The atmospheric concentration of carbon dioxide gas (CO2) is of global concern given its continued rise. Burning of fossil fuel has increased since the beginning of the industrial revolution, which then increased the atmospheric CO2 concentration to > 400 ppm from 280 ppm. CO2 has an effect of trapping the sun’s heat, and is believed to be one of the cardinal contributors of global warming. In order to make improvements to the CO2 problem, carbon capture techniques have been proposed. MOFs are porous structures constructed from the coordinative bonding between metal ions and organic linkers or bridging ligands.
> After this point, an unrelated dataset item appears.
r2SCAN+rVV10 run on Ta3Se8Br6 in P-1 finished: enthalpy of formation = -0.78 eV per atom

Thus, having an enormous choices of metal clusters and organic linkers, MOFs possess a wide range of surface area, pore volume and functionality, and this has contributed to the consideration of them being versatile materials for storage, separation, and catalysis, etc. Therefore, there is need to synthesise MOFs which capture CO2 and convert it into useful chemicals such as methanol and formic acid for industrial application. Linker 2,2’-bipyridine-5,5’-dicarboxylic acid and ceric metal salt Ce(NO3)3·6H2O were used in this study. Two MOFs were synthesised by solvothermal method. These were characterised by TGA, PXRD, FTIR, Potentiostat Galvanostat and Gas Sorption. The two MOFs MSU-3 and MSU-4 were thermally and chemically stable. The thermal and chemical stability observed in the MOFs emanated from the presence of the rod secondary building unit, which are linked by the pyridyl carboxylate linker to give three dimensional structures. CO2 adsorption studies of the MOFs revealed a low uptake of the gas in comparison to those MOFs reported literature. MSU-3a and MSU-4a was tested for electroactivity. Also, resistivity was tested using electrical impedance spectroscopy. It was found out that both MOFs had a lower interfacial electron transfer resistance.